Jenkins shared the district's financial outlook during Superintendent Michael Sawyers' State of the Schools address Jan. 23 at the Jeanne B. McCoy Community Center for the Arts.
District leaders in 2014 determined that for the next 10 years, they would need to spend $1.9 million annually in capital maintenance, she said. Because the money wasn't available to cover the expenses, the district has delayed those projects.
Also, in November 2014, voters rejected a 6.9-mill operating levy and a 2-mill permanent-improvements levy. Both levies would have been permanent.
During the most recent fiscal year, the district spent $279,995 on permanent improvements, according to district spokesman Patrick Gallaway.
In addition, upcoming annual expenses could be higher than the $1.9 million estimate unless district officials choose certain projects over others, Jenkins said.
One project is a $250,000 replacement of the high school track, she said.
"We patched, patched, patched," she said. "It's to a place where we can't use it anymore."
A permanent-improvements levy last was approved in 2004, Jenkins said. The district allowed the five-year levy to expire in 2009, and its funds ran out in 2014, she said.
According to the Franklin County Board of Elections website, the filing deadline for issues to be placed on the ballot in the Nov. 7 general election is Aug. 9.
Meanwhile, Jenkins said, the district won't need to request operating funds until at least 2020. Voters last approved an operating levy in 2012 with Issue 50, which included a 2.59-mill bond issue to build the 2-8 Learning Facility and a 4.24-mill permanent operating levy to generate $3.51 million.
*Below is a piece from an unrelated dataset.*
"bonded_neighbours_Å": {"Co1": "O15 1.89, O3 1.89, Cl2 2.08"}, "bader_charges_e": {"Co1": 1.25, "Cl2": -0.57, "O3": -1.17, "O15": -1.17}, "moments_muB": {"molecule": 3.0, "Co1": 2.59, "Cl2": 0.21}, "homo_lumo_gap_eV": {"r²SCAN+rVV10": 2.01, "HSE06-D3(BJ)": 4.01}, "positions_Å": "Co1 7.06 8.96 10.87; Cl2 5.41 9.77 11.84; O3 7.36 8.22 9.16; C4 8.47 7.78 8.74; C5 8.40 7.25 7.30; F6 7.99 8.21 6.47; F7 7.53 6.23 7.23; F8 9.59 6.81 6.87; C9 9.68 7.74 9.43; C10 9.78 8.21 10.74; C11 11.12 8.14 11.47; F12 11.52 9.37 11.81; F13 12.08 7.59 10.72; F14 11.00 7.42 12.59; O15 8.85 8.71 11.44; H16 10.55 7.33 8.95"}, {"state": "CoCl₂", "formula": "CoCl₂", "bonded_neighbours_Å": {"Co1": "Cl2 2.06, Cl3 2.06"}, "bader_charges_e": {"Co1": 1.06, "Cl3": -0.53}, "moments_muB": {"molecule": 3.0, "Co1": 2.58, "Cl2": 0.21, "Cl3": 0.21}}]}, "run_times": ["r²SCAN+rVV10 relaxation in our DFT code, with the learned potential PET-MAD choosing the steps, 9 runs (69 to 85 atoms): 333 to 1,453 s each on 16 vCPUs (AMD EPYC, Intel Xeon).", "r²SCAN+rVV10 single point in our DFT code, with a search for lower electronic states, 9 runs (69 to 85 atoms): 234 to 615 s each on 16 vCPUs (AMD EPYC).", "search for low forms with the learned potential PET-MAD and D3(BJ), 5 runs (69 to 85 atoms): 965 to 1,533 s each on 16 vCPUs (AMD EPYC).", "search for low forms with the learned potential PET-MAD and D3(BJ) (72 atoms): 906 s on 32 vCPUs (Intel Xeon).", "rev-vdW-DF2 single point in our DFT code, with a search for lower electronic states, 4 runs (69 to 85 atoms): 100 to 287 s each on 16 vCPUs (AMD EPYC).", "RPBE single point in our DFT code, with a search for lower electronic states, 4 runs (69 to 85 atoms): 73 to 213 s each on 16 vCPUs (AMD EPYC).", "HSE06-D3(BJ) single point in our DFT code, with a search for lower electronic states, 2 runs (69 to 72 atoms): 38 to 58 s each on one H100.", "ωB97M-V single point in our DFT code, with a search for lower electronic states, 4 runs (69 to 85 atoms): 108 to 126 s each on one H200.", "anneals by molecular dynamics, and relaxations with a learned potential, and not DFT, 3 runs (69 to 85 atoms): 50 to 108 s each on one shared H100.", "HSE06-D3(BJ) single point in our DFT code, with a search for lower electronic states, 2 runs (69 to 85 atoms): 42 to 52 s each on one H200.", "search for a molecule's low forms with the learned potential OrbMol-v2, 4 runs (2 to 16 atoms): 9 to 210 s each on 8 vCPUs (AMD EPYC).", "r²SCAN+rVV10 relaxation of a molecule in our DFT code, with the learned potential OrbMol-v2 choosing the steps, 5 runs (2 to 16 atoms): 13 to 415 s each on 16 vCPUs (AMD EPYC).", "r²SCAN+rVV10 single point of a molecule in our DFT code, with a search for lower electronic states, 3 runs (15 to 16 atoms): 29 to 119 s each on 16 vCPUs (AMD EPYC).", "rev-vdW-DF2 single point of a molecule in our DFT code, with a search for lower electronic states, 2 runs (15 to 16 atoms): 20 to 105 s each on 16 vCPUs (AMD EPYC).", "RPBE single point of a molecule in our DFT code, with a search for lower electronic states, 2 runs (15 to 16 atoms): 13 to 54 s each on 16 vCPUs (AMD EPYC).", "HSE06-D3(BJ) single point of a molecule in our DFT code, with a search for lower electronic states, 3 runs (3 to 16 atoms): 17 to 21 s each on one H200.", "ωB97M-V single point of a molecule in our DFT code, with a search for lower electronic states, 3 runs (3 to 16 atoms): 22 to 39 s each on one H200.", "r²SCAN+rVV10 single point of a molecule in our DFT code, with a search for lower electronic states, 2 runs (2 to 3 atoms): 37 to 79 s each on 8 vCPUs (AMD EPYC).", "rev-vdW-DF2 single point of a molecule in our DFT code, with a search for lower electronic states, 2 runs (2 to 3 atoms): 21 to 40 s each on 8 vCPUs (AMD EPYC).", "RPBE single point of a molecule in our DFT code, with a search for lower electronic states, 2 runs (2 to 3 atoms): 9 to 25 s each on 8 vCPUs (AMD EPYC).", "HSE06-D3(BJ) single point of a molecule in our DFT code, with a search for lower electronic states (2 atoms): 17 s on 8 vCPUs (AMD EPYC).", "ωB97M-V single point of a molecule in our DFT code, with a search for lower electronic states (2 atoms): 60 s on 8 vCPUs (AMD EPYC).", "r²SCAN+rVV10 single point of the bulk crystal in our DFT code, with a search for lower electronic states (3 atoms): 8 s on 16 vCPUs (AMD EPYC).", "rev-vdW-DF2 single point of the bulk crystal in our DFT code, with a search for lower electronic states (3 atoms): 6 s on 16 vCPUs (AMD EPYC).", "RPBE single point of the bulk crystal in our DFT code, with a search for lower electronic states (3 atoms): 6 s on 16 vCPUs (AMD EPYC).", "HSE06-D3(BJ) single point of the bulk crystal in our DFT code, with a search for lower electronic states (3 atoms): 100 s on 16 vCPUs (AMD EPYC).", "ωB97M-V single point of the bulk crystal in our DFT code, with a search for lower electronic states (3 atoms): 30 s on one H200."]}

After the 2014 levy rejection, district leaders had suggested that funding could be sought in 2015 or 2016. However, during the fiscal years for that time period, the district had greater-than-expected revenue and reduced expenditures, which changed projections and pushed back the need for additional funds, Gallaway said.
The district's fiscal years run July 1 through June 30, he said.
According to the most recent five-year forecast, expenditures ($61,871,813) are not expected to start outpacing revenue ($61,244,327) until fiscal 2018, Gallaway said. However, the district still is expected to have a cash balance of $17,861,632 remaining at that time, he said.
In comparison, fiscal 2016's revenue is $59,812,106, expenditures are $55,421,365 and the carryover cash balance is $16,747,884, according to the forecast.
Meanwhile, in fiscal 2020, estimated revenue is $63,081,154, expenditures are $67,497,622 and the carryover cash balance is $11,027,486, which means the following fiscal year, the district would not have its school board-approved 30 days worth of cash on hand without additional funding, Gallaway said.
District officials have set a goal to cut $560,000 in total expenditures in the current fiscal year to mitigate deficit spending in fiscal 2017, Jenkins said.
Thus far, the district has identified $450,000 in savings that primarily come from personnel, Jenkins said.
As employees leave, their replacements have lower salaries and benefits than their predecessors, she said.
Alternatively, school board members could decide to use the $450,000 -- or any additional savings the districts identified -- for capital improvements, Jenkins said.